The 1990’s were a terrific decade for TV sitcoms. Whether you were a fan of Friends, The Fresh Prince of Bel Air, Full House or any other awesome show from that period (I could go on and on—so many great shows), there’s one thing that all of these sitcoms had in common; a great cast of characters.
Finding the right employees to work at your company is very similar to a casting call for producers. You need to map out exactly what you’re looking for in your ideal cast or employees; and just like the sea of actors flooding the Hollywood service industry, there are many potential employees to choose from during the interview process. Nevertheless, before you even conduct the actual interview, you have to come up with a great job description.
Three job description essentials
Think of your job descriptions like casting calls. If you want to produce a successful show, you have to know which actors and actresses can best portray your characters. I mean, you’re not going to want Arnold Schwarzenegger playing a struggling artist trying to make it in the big city on your sitcom, right? The same goes for hiring the right employees.
Job descriptions are one of the most important parts of the interview process. If you’re trying to attract the best potential candidates, you need to not only attract them, but also know where to find them. Here are three simple ways to help you attain the best candidates to fill your open positions:
1.) Turn some heads – Like a princess in a fancy dress at a ball, you want to get people’s attention. An easy way to do this is by writing down why you think people should want to work at your company. What makes working there so great? You want to make your job descriptions unique and interesting. Do this and you’re bound to get potential candidates intrigued and reading.
2.) Make a wish list – Let your candidates know exactly what you’re looking for in the ideal employee for the position. Make bullet points of what the candidate will have to know, what kind of prior experience he or she needs to have and any other kind of special skills they’ll have to require in order to get the job done. Doing so will help you avoid candidates who might be serial applicants—those who apply to every open position available.

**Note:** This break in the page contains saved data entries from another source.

Computed values

crystal  system  theory  remark  quadrupole coupling C_Q of ¹⁷O [MHz]
amorphous InGaZnO4 with a low mass density of 4.75 g cm⁻³  O atom (bonded to 1 In, 1 Ga and 1 Zn; 3.31 Å from the defect) at an O vacancy (charge +2; the missing O was bonded to 2 In, 1 Ga and 1 Zn; nearest metals Ga at 2.1 Å, In at 2.2 Å, In at 2.7 Å, Zn at 2.9 Å and Ga at 3.1 Å)  HSE06 on r²SCAN geometries  such values missed their lab check; a learned potential made the glass; includes a lasting rearrangement of the glass  7.07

Calculated properties

At the DFT-LDA level, Hf1 Sn1 Te2 [P4mm, No. 99] (remark: doubtful: it includes the strain energy of another functional's geometry) shows an energy of mixing from HfTe and SnTe in the P4/nmm structure of 181.6 meV/atom.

First-principles data

| crystal | symmetry | case | method | remark | net magnetic moment [μB per atom] |
|---|---|---|---|---|---|
| MnFe3PtNi3 | Imm2 | - | r²SCAN | - | 1.9 |
| UPtAl (10-10) surface | P-62m | 17.8 Å slab | r²SCAN | - | 0.8 |
| FeTeO3F (001) surface | P21/c | 12.3 Å slab | HSE06 | not the ground state | 0.8 |
| CrNi5 | Amm2 | - | BEEF-vdW | doubtful | 0.2 |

crystal	space group	case	method	net spin magnetic moment per cell [μ_B]	max. atomic spin moment ms [μ_B]
MnCl2Br2	P-1	substitutional Re on the Mn site (Re_Mn), 1 of 6 replaced	rVV10	18	2.907
SrO6Cl2	Fdd2	substitutional S on the Cl site (S_Cl), 1 of 8 replaced	mBEEF	1	0.238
compound; space group; theory; remark; energy of mixing from Rb3CrF6 and Cs3CrF6 in the Fm-3m structure [meV/atom]
CrRb2CsF6; No. 225; LDA+U; doubtful: it includes the strain energy of another functional's geometry; 51.70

3.) List obligations—make your applicants accountable for their actions before you even interview them! Make more bullet points of the responsibilities that your open position requires. This will help you attract those candidates who are actually interested in the position and your company, as well as dissuade those who aren’t qualified from applying.
It’s important to make sure your job descriptions are short and sweet. By listing out requirements and obligations for open positions, you can help keep them brief and readable. Using persuasive and interesting content in a paragraph or two will make your descriptions enjoyable and appealing.
When it’s all said and done, your job description is what will help you get talent through your door, so make it count. After you hire an award-winning employee, that’s when you’ll know (as Michelle Tanner once said) “you got it, dude!”